2 of 3 people found the following review helpful
A great recording but not the best all-round performance,
This review is from: Verdi: La forza del destino (Audio CD)
I'm saddened by the intemperate nature of some of the preceding reviews of this recording, so let's try to keep it objective and fair. First, no-one inflects the text and caresses those glorious melodies as affectingly as Callas although Price in 1964 and Tebaldi in the (pretty raw!) live Mitropoulos recording run her close. The infamous "flap" in Callas' voice is only occasionally in evidence and she more than compensates with heart-wrenching portamenti and thrilling excursions into her lower register. Tucker is very, very good, if occasionally guilty of his besetting fault of being too lachrymose, but the top rings out magnificently.

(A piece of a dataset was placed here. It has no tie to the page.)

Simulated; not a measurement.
{"property": "binding of a point defect to a dislocation", "host": "Ta", "host_structure": "bcc", "dislocation": "1/2⟨111⟩ screw dislocation", "burgers_vector": "1/2⟨111⟩, 2.84 Å long", "line": "⟨111⟩", "defect": "W in place of Ta", "series": ["Substitutes for Ta, and its vacancy, at the 1/2⟨111⟩ screw dislocation in Ta, by defect", "W in place of Ta at the dislocations of Ta, by dislocation", "Substitutional W at the 1/2⟨111⟩ screw dislocation in bcc elements, by host"], "definition": "The defect's energy in the perfect crystal less that at its best place found at the core, each over the same cell without it, so that a positive value means attraction. The defect is defined by the atoms added and removed, and may take any shape.", "cell": "A periodic cell of 405 atoms, 8.5 Å long along the line, has two straight dislocations of opposite sign. Each lies 20 Å from the nearest other, and the cell was strained to cancel its mean normal stresses across the line, which leaves shear stresses of up to 0.2 GPa. One dislocation takes the defect.", "method": "Plane-wave PAW DFT in our DFT code, at 0 K, with no vibrations or spin–orbit coupling. Every run has a cutoff of 330 eV (the middle of its fade, and below the program's default for many elements), with our DFT code's larger frozen core for Ta, and Gaussian smearing of 0.25 eV. PBEsol relaxed the structures, at its own lattice. The values in r²SCAN and RPBE are single points on those, scaled to each one's own volume. Each supercell's energy follows our DFT code's search for lower electronic states, magnetic ones included. The reference is a perfect supercell of 216 atoms with the same length along the line. Forces are under 0.02 eV/Å, with the atoms over 11 Å across the line from the defect held, on a 1×1×2 k-mesh that is shifted by a quarter step. Half-shifted meshes of 2×2×7 and 3×3×7 in the two cells, run from the same moments with no new search, change PBEsol's binding by +0.00 eV, which is added to each method's value. They also decide between places within 0.08 eV.", "search": "At the core the learned potential PET-MAD made 29 relaxations, from unlike sites and from random leaps. DFT relaxed 5 structures: the lowest of those and some sites picked for their strain or bonding. The perfect crystal was searched likewise, with 1 in DFT.", "known_errors": "This kind of calculation narrowly missed its check against measurements. Differences between like cases had 16 of 20 signs right, but a median error of 53%, where 50% was allowed. Hosts other than Al, Fe, Ni, Cu, Pd, Ag, Ta and W are unchecked. In a test with embedded-atom potentials, this cell bound a vacancy 1% more strongly in W and 7% more strongly in Fe than a cell over twice as wide. In 5 DFT repeats, a line at least half as long again changed the binding by 0.015 eV (3%) on average. In 11 random cases, a search twice as wide and from another seed changed none by over 0.03 eV (3%). On nine bindings in Al, Cu, Mo and W, eight of them in smaller cells, r²SCAN in VASP differed by 0.012 eV (2%) on average, and by at most 0.035 eV (9%). In 48 tests of r²SCAN, PBEsol and RPBE on small cells, these settings gave forces within 0.5% of those at 600 eV with the default cores.", "doubts": ["Some of these results are doubtful; see the notes after them."], "binding_energy_eV": {"PBEsol": -0.01, "r²SCAN": -0.01, "RPBE": 0.0}, "agreement": "At least one is within 0.03 eV of zero, so the sign is unsure. They span 0.01 eV, or 150% of their mean size.", "by_place": {"about": "PBEsol's binding at each unlike place that it relaxed, on the relaxations' mesh, plus the finer meshes' change of the best place's binding. So the other rows can be 0.1 eV off.", "columns": ["x from the core's middle (Å)", "y", "the clean site's volume (% over the crystal's)", "nearest atoms", "binding (eV)"], "rows": [[-1.6, -5.6, -0.3, "14 Ta at 2.73–3.40 Å", -0.01], [-9.6, -10.2, 0.1, "14 Ta at 2.79–3.31 Å", -0.01, "between the dislocations"], [-5.6, -3.2, 0.6, "14 Ta at 2.75–3.40 Å", -0.06], [2.5, 1.4, 0.6, "12 Ta at 2.73–3.32 Å", -0.09], [-0.2, 1.4, 2.5, "12 Ta at 2.74–3.32 Å", -0.26]]}, "structures_in_PBEsol": {"about": "Of the main states. Atoms are given in Å from the guest, with z along the line, and at the core y normal to {110}. The crystal's nearest neighbours are 2.84 Å apart.", "clean_core": {"atoms_unlike_the_crystal's_by_common_neighbour_analysis_in_2.84_ang_of_line": {"other": 3}}, "at_the_core": {"ang_from_the_core's_middle": 5.8, "clean_site's_Voronoi_volume_percent_over_the_crystal's": -0.3, "nearest_atoms": "14 Ta at 2.73–3.40 Å", "ang_off_its_site": 0.0, "host_atoms_that_moved_over_0.3_bonds": 0, "Lowdin_charge_e": 0.13, "moment_added_to_the_cell_muB": 0.0, "atoms": ["W 0.00 0.00 0.00", "Ta 1.33 2.24 -0.83", "Ta -1.32 2.29 0.77", "Ta 1.33 -2.28 -0.85", "Ta -1.31 -2.28 0.88", "Ta 0.01 0.00 -2.81", "Ta -0.01 0.00 2.81", "Ta -2.64 0.01 -1.10", "Ta 2.66 0.00 1.13", "Ta -2.69 0.01 1.74", "Ta 2.71 0.00 -1.71", "Ta -1.33 -2.32 -1.96", "Ta 1.35 2.29 2.01", "Ta 1.35 -2.33 1.99", "Ta -1.33 2.34 -2.08"]}, "in_the_perfect_crystal": {"nearest_atoms": "14 Ta at 2.80–3.30 Å", "ang_off_its_site": 0.0, "host_atoms_that_moved_over_0.3_bonds": 0, "Lowdin_charge_e": 0.12, "moment_added_to_the_cell_muB": 0.0, "atoms": ["W 0.00 0.00 0.00", "Ta 1.32 2.28 -0.93", "Ta -1.32 -2.28 0.93", "Ta -1.32 2.29 0.93", "Ta 1.32 -2.29 -0.93", "Ta -2.64 0.00 -0.94", "Ta 2.64 0.00 0.94", "Ta 0.00 0.00 2.81", "Ta 0.00 0.00 -2.81", "Ta -1.34 -2.33 -1.90", "Ta 1.34 2.33 1.90", "Ta 1.34 -2.33 1.91", "Ta -2.69 0.00 1.91", "Ta -1.34 2.33 -1.91", "Ta 2.69 0.00 -1.91"]}}, "notes_on_the_results": {"doubts": ["The defect is hardly bound or is repelled, so the value is only that of the best place tried, 6 Å from the core's middle, and would tend to zero farther out."]}, "run_times": ["PBEsol relaxation of the host alone in the dipole's cell, with a search for lower electronic states, in our DFT code (405 atoms): 93 s on one H100.", "a search of a defect's sites and shapes, with the learned potential PET-MAD, 2 runs (216 to 405 atoms): 64 to 74 s each on 16 vCPUs (Intel Xeon).", "PBEsol relaxation of the defect in the dipole's cell, with a search for lower electronic states, in our DFT code, 5 runs (405 atoms): 80 to 90 s each on one H100.", "PBEsol single point of the host alone in the dipole's cell, on a finer mesh, in our DFT code (405 atoms): 29 s on one H200.", "PBEsol single point of the defect in the dipole's cell, on a finer mesh, in our DFT code, 3 runs (405 atoms): 27 to 28 s each on one H100.", "r²SCAN single point of the defect in the dipole's cell, with a search for lower electronic states, in our DFT code (405 atoms): 121 s on one H100.", "r²SCAN single point of the host alone in the dipole's cell, with a search for lower electronic states, in our DFT code (405 atoms): 117 s on one H200.", "RPBE single point of the defect in the dipole's cell, with a search for lower electronic states, in our DFT code (405 atoms): 67 s on one H100.", "RPBE single point of the host alone in the dipole's cell, with a search for lower electronic states, in our DFT code (405 atoms): 63 s on one H200.", "PBEsol relaxation of the host alone in the perfect supercell, with a search for lower electronic states, in our DFT code (216 atoms): 680 s on 16 vCPUs (AMD EPYC).", "PBEsol relaxation of the defect in the perfect supercell, with a search for lower electronic states, in our DFT code (216 atoms): 1,113 s on 16 vCPUs (AMD EPYC).", "PBEsol single point of the host alone in the perfect supercell, on a finer mesh, in our DFT code (216 atoms): 20 s on one H200.", "PBEsol single point of the defect in the perfect supercell, on a finer mesh, in our DFT code (216 atoms): 18 s on one H100.", "r²SCAN single point of the defect in the perfect supercell, with a search for lower electronic states, in our DFT code (216 atoms): 2,323 s on 16 vCPUs (Intel Xeon).", "r²SCAN single point of the host alone in the perfect supercell, with a search for lower electronic states, in our DFT code (216 atoms): 1,587 s on 16 vCPUs (AMD EPYC).", "RPBE single point of the defect in the perfect supercell, with a search for lower electronic states, in our DFT code (216 atoms): 763 s on 16 vCPUs (AMD EPYC).", "RPBE single point of the host alone in the perfect supercell, with a search for lower electronic states, in our DFT code (216 atoms): 688 s on 16 vCPUs (AMD EPYC)."]}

The rest of the cast, with the exception of Capecchi's firm, characterful Melitone, is not up to their standard, though Nicolai is wholly acceptable in the essentially irritating role of Preziosilla, with her silly tub-thumping music. Tagliabue is clearly past his best but does not disgrace himself, despite some rather nasal, laboured sounds. My one real bugbear is Rossi-Lemeni; I have never understood why he was so esteemed. The voice is woolly, unsteady, lacking centre and without the true bass gravitas the role of Padre Guardiano requires - although he certainly sounds old! Serafin's conducting is typically well-judged, in turn both pacy and intense as this gloomily beautiful music demands and you soon forget that the recording is mono, the sound being so clear, clean and brilliant.
My favourite "Forza" is still the 1964 Schippers for the all-round excellence of the cast, though the 1947 Marinuzzi (available cheaply on Naxos) is worth having as it's a real period recording with a pulsating sense of live theatre about it(and you can hear Tancredi Pasero sing the role of Padre Guardiano as it should be sung). The above-mentioned live Mitropoulos contains the single most exciting piece of tenor singing I have ever heard in Del Monaco's "O tu che in seno" - the audience go wild and start mooing their appreciation like demented cattle - so you have quite a choice, the Schippers being the safest.